=== PASSAGE SHOWN ===
# # # # # # #

Giotto, Stories from the Life of the Virgin, c. 1305, Scrovegni Chapel, Padua.

Welcome back to Scrovegni Saturday – we’re well into the story. Joachim has been rejected from the temple, and as William Caxton put it back in 1483, ‘And then Joachim, all confused for this thing, durst not go home for shame’ (POTD 66). Meanwhile, Anna is waiting at home, and an angel has announced the birth of a daughter. Joachim (not Zacharias – yes, I did stick in the wrong name last week…) gives a sacrifice to God, which is accepted, and an angel tells him to go and meet his wife at the Golden Gate. Will he go? Of course he will!

Joachim and Anna meet outside the Golden Gate to the City of Jerusalem and embrace. Giotto gives us no doubt of the fact that they are together, and united, as he doesn’t leave a single gap between the two forms. With the haloes on top of their heads, the self-contained arching form resembles nothing so much as the Golden Gate itself – which was probably Giotto’s intention. One of the epithets applied to Mary was Porta Coeli – the ‘Gate of Heaven’ – as the birth of Christ meant that we could be admitted into the presence of God. Joachim and Anna are part of that journey – the gate to the gate, if you like. 

Neither of them has come unaccompanied. One of the shepherds has made what I assume is a rare visit to the big city, probably just to make sure that Joachim actually gets there. I love the way he is slightly sheepish, just emerging into the scene from behind the picture frame: people think this type of ‘photographic’ cut-off originated with the Renaissance in the 15th Century, but as with so many other things, they learnt it from Giotto. Anna is chaperoned by her maid, who we last saw dutifully spinning on the porch. She is carrying an expensive fur-lined coat, presumably in case Joachim is chilly. As it is, he is dressed remarkably like Jesus, with a red cloak over a blue robe. There must be a reason for this – his role in our salvation is the most likely thing I can think of at the moment, but if I come up with a better idea, I’ll let you know!

And the kiss! Ah – the kiss! Always one of the true joys of this chapel, given the way he firmly clasps her shoulder, and she tenderly cradles his head between her hands, running her fingers through his beard. They go almost cross-eyed, looking at each other in such close proximity, and there is that sense of a nose-bump, narrowly avoided, as their lips touch. They just touch, with no sense of parting, and certainly no tongues – the ultimate chaste kiss. It was at this moment, some people believed, that the Virgin Mary was conceived. But very few people ever thought this – hers was not a virgin birth. However, it does represent the Immaculate Conception (POTD 71 &72), given the chastity of Anna and Joachim’s love. And let’s face it, you’re not going to show the conception in any other way, this is a chapel, for heaven’s sake, not the Palazzo Te (POTD 44 & 53). Look at the delicate transparency of Anna’s veil – and the careful attention paid to every single grey hair of Joachim’s head. It’s a miracle. It’s also the point in the story when things start to get interesting in terms of the arrangement of the paintings.

# # # # # # #

=== WORK TO COMPLETE ===
1 > List every number that follows "POTD" in the passage about Joachim and Anna, including both numbers where two are joined by "&", in order of appearance.
2 > According to the passage about Joachim and Anna, what is Anna's maid carrying?

=== INFORMATION ===
# # # # # # #

DFT results

Task: estimate the rev-vdW-DF2 result for the reaction Mo(NH2)Br2* → Mo(NH)Br2* + H* on Mo/N-terminated β-Mo2N(001).
Answer: N–H distance in the transition state, breaking bond 1.44 angstrom, ν‡ (magnitude of the imaginary frequency, fixed slab) 1280 cm-1, Bader charge on the adsorbate in the transition state (net) -0.83 e and ZPE correction to Ea,fwd -0.24 eV

Task: estimate the rev-vdW-DF2 result for the reaction N2H4* + O* → NH2NH* + OH* on Ru(0001) precovered with 9.8 O per nm² (simulation cell of 1.02 nm² in the surface plane) (remark: the layer rearranges into a higher form than its reference, and a lower one may exist).
Answer: N–H distance in the transition state, breaking bond 1.39 angstrom, forming H-O bond distance at the TS 1.14 angstrom, ν‡ (magnitude of the imaginary frequency, fixed slab) 596 cm-1, Bader charge on the adsorbate in the transition state (net) -0.53 e and ZPE correction to Ea,fwd -0.14 eV

Q: What does rev-vdW-DF2 give for the elementary step Ta(CH3O)3(NH3)* → Ta(CH3O)3(NH2)* + H* on the N-terminated (10-11) surface of ε-phase TaN?
A: The N–H distance in the transition state, breaking bond is 1.35 angstrom, the ν‡ (magnitude of the imaginary frequency, fixed slab) is 1175 cm-1, the Bader charge on the adsorbate in the transition state (net) is -0.21 e and the ZPE correction to Ea,fwd is -0.18 eV.

Q: What does rev-vdW-DF2 give for the reaction Ti(N(CH3)2)2(NH3)* → Ti(HN(CH3)2)(N(CH3)2)(NH2)* on N/Ti-terminated TiN(100)?
A: The N–H distance in the transition state, breaking bond is 1.23 angstrom, the forming N-H bond distance at the TS is 1.42 angstrom, the ν‡ (magnitude of the imaginary frequency, fixed slab) is 1014 cm-1, the Bader charge on the adsorbate in the transition state (net) is 0.05 e and the ZPE correction to Ea,fwd is -0.14 eV.

Task: estimate the rev-vdW-DF2 result for the reaction (CH3)3CNH2* → (CH3)3CNH* + H* on Si-terminated hexagonal MoSi2(10-11).
Answer: N–H distance in the transition state, breaking bond 1.41 angstrom, ν‡ (magnitude of the imaginary frequency, fixed slab) 1204 cm-1, Bader charge on the adsorbate in the transition state (net) -0.46 e and ZPE correction to Ea,fwd -0.21 eV

Q: What does rev-vdW-DF2 give for the reaction NH3* → NH2* + H* on Si-terminated C54-TiSi2(111)?
A: The N–H distance in the transition state, breaking bond is 1.39 angstrom, the ν‡ (magnitude of the imaginary frequency, fixed slab) is 1217 cm-1, the Bader charge on the adsorbate in the transition state (net) is -0.51 e and the ZPE correction to Ea,fwd is -0.18 eV.

Task: estimate the rev-vdW-DF2 result for the Langmuir–Hinshelwood step NH3* + F* → NH2* + HF* on the Al-terminated (110) face of γ-TiAl.
Answer: N–H distance in the transition state, breaking bond 1.82 angstrom, forming H-F bond distance at the TS 0.98 angstrom, ν‡ (magnitude of the imaginary frequency, fixed slab) 170 cm-1, Bader charge on the adsorbate in the transition state (net) -0.88 e and ZPE correction to Ea,fwd -0.08 eV

Task: estimate the rev-vdW-DF2 result for NH2 dissociation to NH + H on Ir(111) with 5.8 preadsorbed NH per nm² (simulation cell of 1.03 nm² in the surface plane).
Answer: N–H distance in the transition state, breaking bond 1.53 angstrom, ν‡ (magnitude of the imaginary frequency, fixed slab) 1192 cm-1, Bader charge on the adsorbate in the transition state (net) -0.42 e and ZPE correction to Ea,fwd -0.22 eV

Q: What does rev-vdW-DF2 give for the reaction NH3* → NH2* + H* on Si-terminated PtSi(011) (axes b < a < c)?
A: The N–H distance in the transition state, breaking bond is 1.46 angstrom, the ν‡ (magnitude of the imaginary frequency, fixed slab) is 1398 cm-1, the Bader charge on the adsorbate in the transition state (net) is -0.44 e and the ZPE correction to Ea,fwd is -0.19 eV.

Task: estimate the rev-vdW-DF2 result for N2H4* → NH2NH* + H* on W(110).
Answer: N–H distance in the transition state, breaking bond 1.39 angstrom, ν‡ (magnitude of the imaginary frequency, fixed slab) 1401 cm-1, Bader charge on the adsorbate in the transition state (net) -0.36 e and ZPE correction to Ea,fwd -0.22 eV

Q: What does rev-vdW-DF2 give for the reaction CH2NH2* → CH2NH* + H* on Al/Ni-terminated NiAl(110)?
A: The N–H distance in the transition state, breaking bond is 1.62 angstrom, the ν‡ (magnitude of the imaginary frequency, fixed slab) is 516 cm-1, the Bader charge on the adsorbate in the transition state (net) is -1.00 e and the ZPE correction to Ea,fwd is -0.25 eV.

Task: estimate the rev-vdW-DF2 result for the step NH3* + I* → NH2* + HI* on the Al-terminated (001) facet of the θ phase of CuAl2 (remark: the barrier may be too low, as DFT didn't follow the whole path).
Answer: N–H distance in the transition state, breaking bond 3.70 angstrom, forming H-I bond distance at the TS 1.64 angstrom, ν‡ (magnitude of the imaginary frequency, fixed slab) 94 cm-1, Bader charge on the adsorbate in the transition state (net) -0.82 e and ZPE correction to Ea,fwd -0.23 eV

Q: What does rev-vdW-DF2 give for CH3C(C)NH2* → CH3C(C)NH* + H* on Rh(111)?
A: The N–H distance in the transition state, breaking bond is 1.50 angstrom, the ν‡ (magnitude of the imaginary frequency, fixed slab) is 1260 cm-1, the Bader charge on the adsorbate in the transition state (net) is -0.32 e and the ZPE correction to Ea,fwd is -0.26 eV.

Q: What does rev-vdW-DF2 give for NHNH* → NHN* + H* on Cu(111)?
A: The N–H distance in the transition state, breaking bond is 1.56 angstrom, the ν‡ (magnitude of the imaginary frequency, fixed slab) is 1035 cm-1, the Bader charge on the adsorbate in the transition state (net) is -0.58 e and the ZPE correction to Ea,fwd is -0.20 eV.

Q: What does rev-vdW-DF2 give for the reaction NH3* + O* → NH2* + OH* on Ni/Si-terminated NiSi(010) (axes b < a < c)?
A: The N–H distance in the transition state, breaking bond is 1.08 angstrom, the forming H-O bond distance at the TS is 1.66 angstrom, the ν‡ (magnitude of the imaginary frequency, fixed slab) is 53 cm-1, the Bader charge on the adsorbate in the transition state (net) is -1.44 e and the ZPE correction to Ea,fwd is -0.02 eV.

Task: estimate the rev-vdW-DF2 result for H atom transfer from adsorbed CHNH to the Si-terminated NiSi2(111) surface, leaving HCN*.
Answer: N–H distance in the transition state, breaking bond 1.44 angstrom, ν‡ (magnitude of the imaginary frequency, fixed slab) 1403 cm-1, Bader charge on the adsorbate in the transition state (net) -1.55 e and ZPE correction to Ea,fwd -0.15 eV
Calculated properties

InTlAc₂ (Pm3̄m, No. 221) was studied in r2SCAN+rVV10, where its atomic volume equals 34.2 Å³/atom. Within r2SCAN+U, ZrNiSr₂O₆ (R3̄, No. 148) is found to have a net magnetic moment μ of 0.00 Bohr magnetons per atom. Sc₂Ca₃Si₃O₁₂ (Ia3̄d, No. 230) was studied in r2SCAN+U, scaled to measurement, where its Mn²⁺ emission energy (r2SCAN+U) equals 2.17 eV. SnScBa (I4/mmm, No. 139) was studied in PBE, where its formation energy from the elements equals -0.57 eV/atom. BiNbTa₂ (Pmm2, No. 25) (nonmagnetic calculation) was studied in r2SCAN+rVV10, where its density equals 12.65 g/cc, its cohesion energy equals 6.48 eV/atom and its density of states at the Fermi level equals 0.968 per eV per atom. The Heᵢ defect in AlZr₃N (Cmcm, No. 63) was studied in r2SCAN, where its interstitial helium binding energy equals -2.63 eV, its volume change on inserting one He atom equals 4.1 Å^3 and its ΔM_tot of the cell on adding one He atom equals 0.00 Bohr magnetons. Within r2SCAN, the (111) TlPd₆Sr₂ surface (C2/m, No. 12) is found to have a workfunction of 3.08 eV. Within PBEsol, GaP on GaAs at −1% strain, cation first is found to have a magnitude of the barrier-layer strain εb of 3.04 %. Within PBE0, Mo₂AlKO₈ (P3̄m1, No. 164) is found to have a formation energy from the elements of -2.29 eV/atom. CrGeTe₂ (P4/mmm, No. 123) was studied in r2SCAN+rVV10, where its density equals 6.43 g/cc, its energy above the convex hull of competing phases equals 140 meV per atom, its cohesion energy equals 3.38 eV/atom and its density of states at the Fermi level equals 0.24 per eV per atom. Within r2SCAN+rVV10, the (101̄1) Pd₃Ca₂Ge surface (R3̄m, No. 166) is found to have a workfunction of 2.90 eV. AlN: AlN with 1 C and 2 O added, and 2 N removed, structure bcf5d7 was studied in our DFT code (PBEsol), where its ΔE vs. initial structure equals -0.04 eV. Within r2SCAN, NbS (P4/nmm, No. 129) is found to have a formation energy from the elements of -0.91 eV/atom. Cs2NiF6 (Fm-3m) was studied in G₀W₀@r2SCAN, where its theoretical Eg,dir − Eg (G0W0, no excitonic effects) equals 0.11 eV. Within learned potential, on a structure that it relaxed and DFT didn't, the (111) Ga₃Pt surface (Cmcm, No. 63) is found to have a MLIP adsorption energy E_ads of O at the MLIP-relaxed geometry of -0.27 eV. the (001) PtCsSi surface (P4/nmm, No. 129) was studied in PBE, where its surface energy γ equals 0.06 J/m^2. Within RPBE, the (0001) Ni₃GeTe₂ surface (P6₃/mmc, No. 194) is found to have a ΔE_O (RPBE) of 2.29 eV, a RPBE adsorption energy of OOH of 4.55 eV and a difference in adsorption energy (O minus OOH) calculated with the RPBE functional of -2.26 eV. SnPtYLi (F4̄3m, No. 216) was studied in r2SCAN, where its net magnetic moment μ equals 0.00 Bohr magnetons per atom. Si: silicon with 1 C, 1 P and 1 H added, and 1 Si removed, in charge state +2, structure 2e40f3 was studied in our DFT code (PBEsol), where its ΔE vs. initial structure equals -1.96 eV. TiMgN₂ (R3̄m, No. 166) was studied in r2SCAN, where its density equals 4.26 g/cc, its energy above the convex hull of competing phases equals -119 meV per atom and its cohesion energy equals 5.56 eV/atom. Within r2SCAN, rock-salt CaSe (Fm-3m) is found to have a net magnetic moment μ of 0.00 Bohr magnetons per atom. ZnTe:P (N_P = 10^17 cm⁻³, T_growth = 700 °C, anion share = 0.3) was studied in VASP (PBEsol), where its decimal logarithm of the hole number density per cubic centimetre equals 17.69 and its supersaturation (μ − μ_sat) equals -0.944 eV. Within RPBE, the (112̄1) Fe2P-type NiCoP surface (remark: on the NiP side of (11−21), nearest to Co and P) is found to have a DFT-RPBE N₂ dissociation barrier starting from the gas-phase molecule of 2.44 eV, a dissociation barrier of adsorbed N₂ (RPBE) of 2.59 eV, a DFT-RPBE transition state energy for dissociative chemisorption of N₂ of 2.44 eV and a dissociative chemisorption energy of N₂ with fragments on neighbouring sites at the RPBE level of 0.97 eV. GaRbH₂ (Pnma, No. 62) was studied in HSE06, where its theoretical Eg^dir equals 2.19 eV.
r2SCAN gives the (021) surface of Mn3B in Cmcm (ending in Mn over MnB) an outward displacement of the outermost Mn atoms relative to the slab centre of -0.04 Å.
r2SCAN predicts that the (011) facet of orthorhombic Pt2MgCa2 in Immm, #71 (Ca termination above Pt) has an outward displacement of the outermost Ca atoms relative to the slab centre of 0.10 Å.
r2SCAN predicts that the (001) facet of tetragonal Cu2ErSi2 in I4/mmm, #139 (half a layer of Er termination above Si) has an outward displacement of the outermost Er atoms relative to the slab centre of -0.38 Å.
r2SCAN gives the (100) facet of orthorhombic GaMg4Sr in Cmcm, #63 (GaMg4Sr termination above GaMg4Sr) an outward displacement of the outermost Sr atoms relative to the slab centre of 0.10 Å and an outward displacement of the outermost Ga atoms relative to the slab centre of 0.04 Å.
r2SCAN gives the (011) facet of monoclinic Ir3Si5 in P2_1/c, #14 (Si termination above half a layer of Si, half a layer of Ir4Si2, Ir, half a layer of Si, Si, Si and IrSi) an outward displacement of the outermost Si atoms relative to the slab centre of -0.35 Å.
r2SCAN gives the (100) facet of orthorhombic NiErB4 in Pbam, #55 (B termination above B, ErNiB, B, B, ErNiB, B, B, B and B) an outward displacement of the outermost B atoms relative to the slab centre of -0.28 Å.
r2SCAN gives the (001) facet of monoclinic LaBa5O6 in C2/m, #12 (half a layer of Ba termination above 3 O) an outward displacement of the outermost Ba atoms relative to the slab centre of -0.12 Å.
r2SCAN+rVV10 predicts that the (010) facet of triclinic C30H26Cu3N4O10 in P-1, #2 (H (out of 4 H) termination above half a layer of H, C, C, half a layer of H, C, 3 H (out of 4 H) and C) has an outward displacement of the outermost H atoms relative to the slab centre of -0.19 Å.
r2SCAN predicts that the (10-1) facet of two-layer pseudowollastonite (CaSiO3) (O termination above Ca) has an outward displacement of the outermost O atoms relative to the slab centre of -0.16 Å.
r2SCAN gives the (101) facet of tetragonal Ru2LaSi2 in I4/mmm, #139 (Si termination above Ru) an outward displacement of the outermost Si atoms relative to the slab centre of -0.06 Å.
r2SCAN gives the (10-12) facet of hexagonal PdSrAs in P6_3/mmc, #194 (PdAs termination above 2 Sr) an outward displacement of the outermost Pd atoms relative to the slab centre of -0.08 Å and an outward displacement of the outermost As atoms relative to the slab centre of -0.14 Å.
r2SCAN+rVV10 predicts that the (210) facet of tetragonal HfBa2Te2S2 in I4/mmm, #139 (HfBa2Te2S2 termination above HfBa2Te2S2) has an outward displacement of the outermost Te atoms relative to the slab centre of 0.48 Å, an outward displacement of the outermost Ba atoms relative to the slab centre of -0.36 Å, an outward displacement of the outermost Hf atoms relative to the slab centre of -0.25 Å and an outward displacement of the outermost S atoms relative to the slab centre of -0.13 Å.
r2SCAN+rVV10 gives the (102) surface of Ag2InGaTe4 in I-42m (ending in Ag2InGaTe4 over Ag2InGaTe4) an outward displacement of the outermost Ag atoms relative to the slab centre of -0.66 Å, an outward displacement of the outermost Ga atoms relative to the slab centre of -0.67 Å and an outward displacement of the outermost In atoms relative to the slab centre of -0.72 Å.
r2SCAN predicts that the (010) facet of orthorhombic CrHoB4 in Pbam, #55 (2 B termination above Ho) has an outward displacement of the outermost B atoms relative to the slab centre of -0.12 Å.
r2SCAN+U predicts that the (210) facet of perovskite NiKF3 in Pm-3m, #221 (half a layer of KF termination above NiF2) has an outward displacement of the outermost K atoms relative to the slab centre of -0.21 Å and an outward displacement of the outermost F atoms relative to the slab centre of -0.05 Å.
r2SCAN predicts that the (0001) surface of Nb10Si6C in P-31m (ending in half a plane of Nb over Nb3Si3) has an outward displacement of the outermost Nb atoms relative to the slab centre of -0.09 Å.
r2SCAN predicts that the (11-1) facet of wolframite NbInO4 (O termination above O and O) has an outward displacement of the outermost O atoms relative to the slab centre of -0.07 Å.
r2SCAN+rVV10 predicts that the (100) surface of BaTm2S4 in Pnma (ending in Ba over S) has an outward displacement of the outermost Ba atoms relative to the slab centre of -0.28 Å.
r2SCAN predicts that the (010) facet of double perovskite ScSr2SbO6 in P2_1/c, #14 (2 O termination above Sr2ScSbO2) has an outward displacement of the outermost O atoms relative to the slab centre of -0.29 Å.
r2SCAN gives the (100) facet of monoclinic Ca2Sb2O2Se3 in C2/m, #12 (half a layer of Se termination above Ca) an outward displacement of the outermost Se atoms relative to the slab centre of 0.24 Å.
r2SCAN predicts that the (012) surface of V6O13 in Fmmm (ending in 0.5 O (out of VO) over V) has an outward displacement of the outermost O atoms relative to the slab centre of 0.13 Å.
r2SCAN+rVV10 predicts that the (0001) facet of trigonal Bi2Se in P-3m1, #164 (Bi termination above Bi and Se) has an outward displacement of the outermost Bi atoms relative to the slab centre of 0.05 Å.
r2SCAN predicts that the (010) facet of orthorhombic OsLa3 in Pnma, #62 (La termination above LaOs) has an outward displacement of the outermost La atoms relative to the slab centre of -0.15 Å.
r2SCAN gives the (10-10) facet of CaCu5-type Pt5Nd (half a layer of NdPt termination above Pt) an outward displacement of the outermost Pt atoms relative to the slab centre of -0.09 Å and an outward displacement of the outermost Nd atoms relative to the slab centre of -0.40 Å.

# # # # # # #

=== ANSWERS ===
1 > 66, 71, 72, 44, 53

2 > An expensive fur-lined coat.